The optimal control policy cannot be directly identified from Eq. (13). This is where we resort to Bellman’s optimality principle: namely, whatever the current state and action are, the remaining actions of an optimal policy must also constitute an optimal policy with regard to the state resulting from the current action39. Practically speaking, the derivation of the optimal threshold at \(t=T-2\) is done under the constraint that oMCD’s next action follows the optimal policy, i.e., \(a(T-1)={\pi }_{\omega }^{\ast }(T-1)\).

Let \({Q}^{\ast }(\varDelta \mu (t))\equiv Q({\pi }_{\omega }^{\ast }(t),\varDelta \mu (t))\) be the net benefit evaluated under the optimal policy at time \(t\), which we refer to as the “optimal net benefit”. Under Bellman’s optimality principle, the optimal policy at \(t=T-2\) is to stop if the current net benefit \(Q(0,\varDelta \mu (T-2))\) is higher than the expected optimal net benefit \(E[{Q}^{\ast }(\varDelta \mu (T-1))|\varDelta \mu (T-2)]\), where the expectation is again taken under the transition probability density in Eq. (12).

--- WORK TO BE COMPLETED ---
According to the text on the optimal control policy, which principle is resorted to because that policy cannot be directly identified from Eq. (13)?

--- GIVEN ENTRIES ---

Simulation summary

LaMgSnH (space group P-6m2, #187) | PBE | calculated Eg^dir 0.14 eV
CaBiF7 (space group P21, #4) | r2SCAN | E_f -2.74 eV per atom
Mo5Te7Se3 (space group R3m, #160) | HSE06 | calculated Eg^dir 0.23 eV
Hg2ReO4(OH) (space group P-1, #2) | r2SCAN | ρ 7.14 g/cc | signed distance to the hull of all other phases (positive above) 2 meV per atom | cohesive energy per atom 3.97 eV per atom
Tl3CoCl6 (space group P21/c, #14) | r2SCAN+U | maximum local magnetic moment 2.59 Bohr magnetons | saturation magnetic polarisation Js 0.09 T | unsigned degree of spin polarisation at EF 61 % | magnetic energy difference ΔE = E_other − EFM (lowest-energy other order) 25 meV per magnetic atom
LuCl3 (lutetium chloride) (space group R-3, #148) | r2SCAN+D4 | V/N 29.0 Å³ per atom
MgO2H2(O2) (space group P21/c), no spin | r2SCAN | ρ 2.74 g/cc | cohesive energy per atom 3.59 eV per atom
LiPdGaF6 (space group P-31c) | PBE | magnetic moment 0.00 Bohr magnetons per atom
BaCuSi2O6 (Han purple) (space group P4/mmm, #123) | r2SCAN | ρ 4.13 g/cc | signed distance to the hull of all other phases (positive above) 23 meV per atom | cohesive energy per atom 5.90 eV per atom
Ti3Co5Ga2Al (space group P3m1, #156) | PBE | V/N 13.1 Å³ per atom
ScNi3B2 (space group P6/mmm, #191) | r2SCAN | ρ 6.52 g/cc | signed distance to the hull of all other phases (positive above) 52 meV per atom | cohesive energy per atom 5.57 eV per atom | density of states at the Fermi energy 0.60 per eV per atom
alpha-GaO(OH) (space group Pnma) | r2SCAN | calculated band gap 4.32 eV [experimental value: GaO(OH) (Pnma): band gap = 5.27 eV (film)]
Mg2RhGa (space group F-43m) | r2SCAN | V/N 15.7 Å³ per atom
Ni2CuBe3 (space group P6/mmm) | r2SCAN | ρ 5.85 g/cc | cohesive energy per atom 4.22 eV per atom | density of states at the Fermi energy 0.405 per eV per atom
RbCuSe (space group Cmcm, #63) | HSE06 | calculated Eg^dir 3.04 eV
Pr2SiB5 (space group Cmmm) | PBE | shear modulus of elasticity 117 GPa | E 274 GPa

--- EXERCISE RESULT ---
Bellman’s optimality principle